September 9, 2013 by Katie Halper
Though I didn’t know the words feminism or cultural studies or film theory, I was moonlighting as a feminist film critic by the age of five. Preferring musical movies to cartoons, I would point out how films like Grease and Seven Brides for Seven Brothers were “prejudiced against women.” It wasn’t until around age seven that I started using the word sexism, after a babysitter confirmed my belief that Sandy Olsson’s changing for Danny, and not the other way around, was, indeed sexist–as was the whole kidnapping of women scene in Seven Brides. When I saw Pretty Woman, I told my parents that the movie was “feminist. Not activist feminist, but feminist.” To this day, I’m not sure what I meant exactly. But I was onto something, I’m sure.
Believe it or not, neither calling out sexism nor being obsessed with musicals made me very popular at my school. In middle school, my classmates would mock my vigilance, saying “Katie, look at the chalk board! It’s sexist, right?” Or “That volleyball is so sexist, right Katie?”
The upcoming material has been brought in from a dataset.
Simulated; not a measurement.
{"material": "amorphous Hf₅₃Zr₃₂Ti₁₅ oxide", "family": "amorphous high-κ oxides", "design": {"base": "Hf", "second": "Ti", "second_percent": 15, "third": "Zr", "third_percent": 32, "fourth": null, "fourth_percent": 0, "nitrogen": 0}, "nominal_atomic_percent": {"Hf": 17.67, "O": 66.67, "Ti": 5.0, "Zr": 10.67}, "method": "One cell of this glass, which learned potentials quenched from the melt and DFT then relaxed. One cell's values scatter about the glass's. Springs kept the hot anions from pairing. So fast a quench leaves more disorder than a real glass has, and the composition may really crystallise or unmix. VASP then calculated the cells in r²SCAN+rVV10 at one k-point, without spin. A cell counts as relaxed if no force is over 0.15 eV/Å. A learned potential proposes how the ions follow a strain or a field, and directions in which it slides are pinned. That can leave one cell's modulus a fifth too high. The moduli are Voigt's averages, an upper bound. Neighbours are counted within 1.32 times the cation's usual distance to its three nearest anions, and their means are over the cations. The mean bond length averages each kind of bond's median. The formation energy is from the elements' crystals and molecules, whose runs had their own cutoff and k-meshes, with no correction. The electrons' responses are plain r²SCAN's. The spectrum is of independent electrons on a finer mesh, with the empty bands raised by HSE06's shift. Tauc's line is fitted where α is 30,000 to 200,000 per cm, and no gap is given where it ends well below the cells' lowest transitions. The index is at 633 nm, from ε∞ in a finite field, with that spectrum's dispersion.", "check_against_measurements": {"summary": "Against measurements on dense films and bulk glasses of oxides and oxynitrides, this method's mean error, and its root-mean-square error in a change, were: density 1% low and 5% (45 cases); Young's modulus 18% low and 21% (29 cases); index 1% high and 3% (34 cases); dielectric constant κ 3% low and 37% (76 cases); Tauc gap 13% low and 23% (31 cases, and 1 with no value). Over amorphous materials of all sorts, they were 1% high and 2% for 50 bond lengths, and 1% high and 13% for 53 coordination numbers. No formation energy or thermal conductivity was compared.", "properties": {"density": {"bar": "met", "least_change_taken_as_resolved": "12%"}, "Young's modulus": {"bar": "missed, with an error in a change of 21% (23% among films), against a bar of 11% and 64% for predicting no change", "least_change_taken_as_resolved": "26%"}, "refractive index": {"bar": "missed, with an error in a change of 4.1% among films, against a bar of 3.5% and 19% for predicting no change", "least_change_taken_as_resolved": "7%"}, "dielectric constant κ": {"bar": "missed, with an error in a change of 37% (45% among films), against a bar of 15% and 90% for predicting no change", "least_change_taken_as_resolved": "57%"}, "Tauc gap": {"bar": "missed, with an error in a change of 23%, against a bar of 9% and 39% for predicting no change", "least_change_taken_as_resolved": "26%"}, "mean bond length": {"bar": "missed, with an error in a change of 2.7% among films, against a bar of 2% and 22% for predicting no change", "least_change_taken_as_resolved": "4%"}, "mean coordination number": {"bar": "missed, with an error in a change of 13% (15% among films), against a bar of 10% and 69% for predicting no change", "least_change_taken_as_resolved": "17%"}}}, "known_limit": "In the comparison with measurements, five of nine films with much La or Zr had a calculated κ of 1.6 to 1.8 times the measured one, though two of LaLuO₃ had a third too little. So a rise in κ that comes from adding either may not be real.", "atoms_in_the_cell": {"Hf": 18, "O": 68, "Ti": 5, "Zr": 11}, "density_g_per_cm3": 7.341, "youngs_modulus_gpa": 151.679, "mean_coordination": 6.353, "mean_bond_length_angstrom": 2.095, "formation_energy_ev_per_atom": -3.638, "static_dielectric_constant": 19.246, "refractive_index": 2.159, "tauc_gap_ev": 4.199, "bulk_modulus_gpa": 137.171, "shear_modulus_gpa": 57.642, "electronic_dielectric_constant": 4.499, "hse06_gap_between_levels_at_gamma_ev": 4.25, "failures": [], "structure_from_the_learned_potential": {"cubic_cell_side_angstrom": 10.843, "positions_angstrom": {"Hf": [[1.897, 3.091, 5.729], [2.948, 5.934, 4.188], [3.33, 1.208, 7.942], [5.106, 2.699, 5.634], [5.458, 7.194, 10.388], [10.623, 4.816, 3.692], [0.809, 10.832, 0.777], [7.913, 4.608, 6.032], [0.397, 9.606, 6.857], [8.514, 10.19, 9.313], [5.966, 8.925, 4.507], [10.394, 7.881, 1.177], [8.482, 7.008, 8.499], [0.123, 5.32, 9.946], [2.111, 9.524, 3.505], [0.994, 6.512, 6.888], [3.181, 4.36, 9.383], [6.288, 3.76, 8.58]], "O": [[9.233, 6.632, 10.515], [3.107, 1.427, 9.925], [9.973, 9.595, 0.15], [5.901, 4.471, 6.42], [2.066, 7.625, 3.895], [5.241, 0.711, 0.561], [4.348, 8.789, 10.822], [9.741, 0.181, 6.901], [3.337, 1.611, 5.858], [1.084, 2.865, 3.804], [9.315, 3.344, 3.206], [9.957, 6.466, 2.69], [5.553, 8.475, 6.452], [4.877, 6.791, 4.571], [4.681, 5.085, 8.297], [1.835, 4.264, 0.064], [3.747, 6.2, 10.484], [6.933, 5.699, 9.537], [5.533, 2.062, 3.807], [7.447, 10.25, 0.096], [7.049, 1.571, 1.963], [0.78, 2.226, 1.42], [1.82, 5.736, 8.68], [2.97, 0.032, 1.656], [6.551, 6.592, 1.19], [0.975, 7.035, 10.767], [1.409, 9.98, 5.277], [1.159, 5.105, 5.315], [8.88, 1.311, 9.122], [10.21, 5.976, 8.098], [4.352, 10.411, 8.636], [9.761, 4.35, 0.604], [5.24, 2.21, 7.676], [6.931, 8.346, 9.206], [6.385, 9.919, 2.723], [7.011, 4.419, 4.138], [3.631, 4.027, 5.049], [7.43, 2.424, 5.509], [2.442, 3.146, 7.834], [6.019, 0.001, 5.336], [4.112, 9.761, 3.789], [4.523, 7.673, 8.494], [9.624, 1.016, 1.418], [0.023, 2.775, 6.314], [9.383, 5.634, 5.061], [1.533, 5.159, 2.727], [0.289, 1.056, 10.007], [9.485, 8.717, 8.285], [1.443, 0.441, 7.658], [8.753, 0.941, 3.86], [6.634, 4.062, 1.795], [7.465, 6.467, 6.854], [8.047, 9.269, 5.125], [7.163, 7.289, 3.813], [3.009, 6.465, 6.32], [1.08, 8.939, 1.793], [7.485, 3.195, 10.413], [7.137, 10.48, 7.774], [4.93, 3.468, 10.211], [0.648, 0.197, 3.047], [4.15, 2.608, 1.792], [10.614, 3.444, 9.196], [8.107, 3.779, 7.787], [9.226, 8.879, 2.654], [1.545, 8.246, 7.906], [2.028, 9.761, 10.277], [10.616, 7.854, 5.867], [4.07, 5.259, 2.604]], "Ti": [[3.733, 10.698, 10.662], [5.704, 9.306, 8.061], [10.531, 1.67, 3.065], [7.488, 2.614, 3.504], [5.73, 2.633, 0.796]], "Zr": [[5.945, 5.74, 3.008], [2.31, 3.529, 1.861], [8.164, 10.464, 1.88], [9.07, 7.662, 4.334], [4.89, 0.495, 2.627], [7.894, 0.352, 5.82], [9.668, 2.402, 10.719], [7.845, 5.074, 0.414], [4.937, 6.451, 6.764], [10.693, 1.737, 7.996], [2.552, 7.847, 9.72]]}}, "structure_relaxed_by_dft": {"cubic_cell_side_angstrom": 10.783, "positions_angstrom": {"Hf": [[1.941, 3.141, 5.714], [2.847, 6.037, 4.126], [3.293, 1.236, 8.008], [5.096, 2.754, 5.659], [5.444, 7.123, 10.363], [10.566, 4.807, 3.693], [1.052, 0.261, 0.401], [7.965, 4.622, 6.086], [0.632, 9.583, 6.706], [8.558, 10.18, 9.165], [5.939, 8.796, 4.391], [10.244, 7.899, 1.243], [8.427, 6.965, 8.539], [0.052, 5.13, 9.995], [2.12, 9.593, 3.368], [0.872, 6.467, 6.882], [3.112, 4.366, 9.383], [6.175, 3.799, 8.533]], "O": [[9.17, 6.423, 10.517], [2.731, 1.193, 9.995], [9.009, 9.124, 0.291], [5.935, 4.502, 6.416], [2.009, 7.659, 3.443], [5.291, 0.67, 0.484], [4.35, 8.685, 0.112], [9.814, 0.097, 6.555], [3.347, 1.65, 5.876], [1.231, 2.981, 3.763], [9.375, 3.247, 3.287], [9.785, 6.393, 2.645], [5.437, 8.501, 6.36], [4.815, 6.78, 4.498], [4.55, 5.076, 8.205], [1.77, 4.211, 0.128], [3.715, 6.125, 10.474], [6.808, 5.696, 9.535], [5.532, 2.294, 3.809], [7.834, 0.474, 10.708], [6.98, 1.518, 2.037], [1.242, 1.966, 1.544], [1.735, 5.701, 8.68], [3.105, 10.717, 1.689], [6.454, 6.484, 1.239], [0.883, 6.964, 0.03], [1.956, 9.674, 5.357], [1.201, 5.152, 5.273], [8.658, 1.432, 8.486], [10.103, 5.846, 8.12], [4.408, 10.411, 8.649], [9.561, 4.037, 0.575], [5.201, 2.203, 7.679], [6.903, 8.42, 9.29], [6.455, 9.733, 2.518], [7.155, 4.462, 4.151], [3.64, 4.145, 5.181], [7.431, 2.429, 5.555], [2.405, 3.133, 7.853], [6.022, 0.093, 4.871], [4.154, 9.629, 3.689], [4.542, 7.626, 8.477], [9.861, 1.026, 1.371], [10.756, 2.947, 6.203], [9.449, 5.644, 5.148], [1.476, 5.221, 2.686], [10.458, 0.399, 9.703], [9.468, 8.609, 8.275], [1.44, 0.539, 7.556], [8.638, 0.888, 3.768], [6.622, 3.953, 1.843], [7.468, 6.518, 6.833], [7.91, 9.153, 5.157], [7.131, 7.192, 3.75], [2.907, 6.606, 6.242], [0.805, 9.4, 1.585], [7.256, 3.159, 10.317], [7.11, 10.344, 7.603], [4.771, 3.387, 10.142], [0.627, 0.283, 3.682], [4.183, 2.483, 1.812], [10.589, 3.158, 9.265], [8.065, 3.95, 7.909], [9.336, 8.931, 2.848], [1.474, 8.16, 7.914], [2.104, 9.585, 10.153], [10.631, 7.878, 5.785], [3.995, 5.088, 2.663]], "Ti": [[3.836, 10.466, 10.724], [5.675, 9.246, 8.015], [10.673, 1.675, 3.009], [7.493, 2.606, 3.529], [5.67, 2.516, 0.759]], "Zr": [[5.922, 5.621, 3.052], [2.435, 3.598, 1.943], [8.24, 10.46, 1.836], [9.014, 7.643, 4.374], [5.063, 0.49, 2.796], [7.895, 0.334, 5.732], [9.115, 2.137, 10.432], [7.773, 4.999, 0.463], [4.828, 6.461, 6.694], [10.545, 1.764, 7.765], [2.447, 7.676, 9.694]]}}, "run_times": ["melt and quench on the learned potential PET-MAD-S 1.6 (with VASP's single points, to correct its pressure), 6 runs (99 to 102 atoms): 5,346 to 10,815 s each on 4 vCPUs (AMD EPYC).", "r²SCAN+rVV10 relaxation in VASP, 6 runs (99 to 102 atoms): 474 to 2,551 s each on 16 vCPUs (AMD EPYC, Intel Xeon).", "r²SCAN response to a field in VASP, 4 runs (102 atoms): 1,940 to 5,103 s each on 16 vCPUs (AMD EPYC).", "r²SCAN+rVV10 force constants in VASP, 4 runs (102 atoms): 819 to 2,763 s each on 16 vCPUs (AMD EPYC, Intel Xeon).", "r²SCAN+rVV10 elastic constants in VASP, 6 runs (99 to 102 atoms): 1,142 to 4,197 s each on 16 vCPUs (AMD EPYC).", "HSE06 levels in VASP, 4 runs (102 atoms): 225 to 346 s each on 16 vCPUs (AMD EPYC).", "r²SCAN optical spectrum in VASP, 4 runs (102 atoms): 662 to 1,212 s each on 16 vCPUs (AMD EPYC, Intel Xeon)."]}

Luckily, I had a place where my feminism was embraced and not rejected: my summer camp. Founded in 1923 by Jewish communist and socialist workers, most of whom were Yiddish-speaking immigrants, Camp Kinderland was a second home to me, as it had been to my mother and my grandmother. Over the years, its politics have gotten it into trouble. It was almost shut down during the McCarthy era, and more recently it was attacked by the right wing, including Rush Limbaugh, when it was discovered that an Obama nominee had sent her children to this “extremist,” “left wing, Jewish summer camp.” The camp’s commitment to equality for women was a part of its larger commitment to equality for all, justice and fairness. Its rejection of sexism went hand in hand with its rejection of all oppressions and prejudices, whether they were based on gender, sexual orientation, race or class.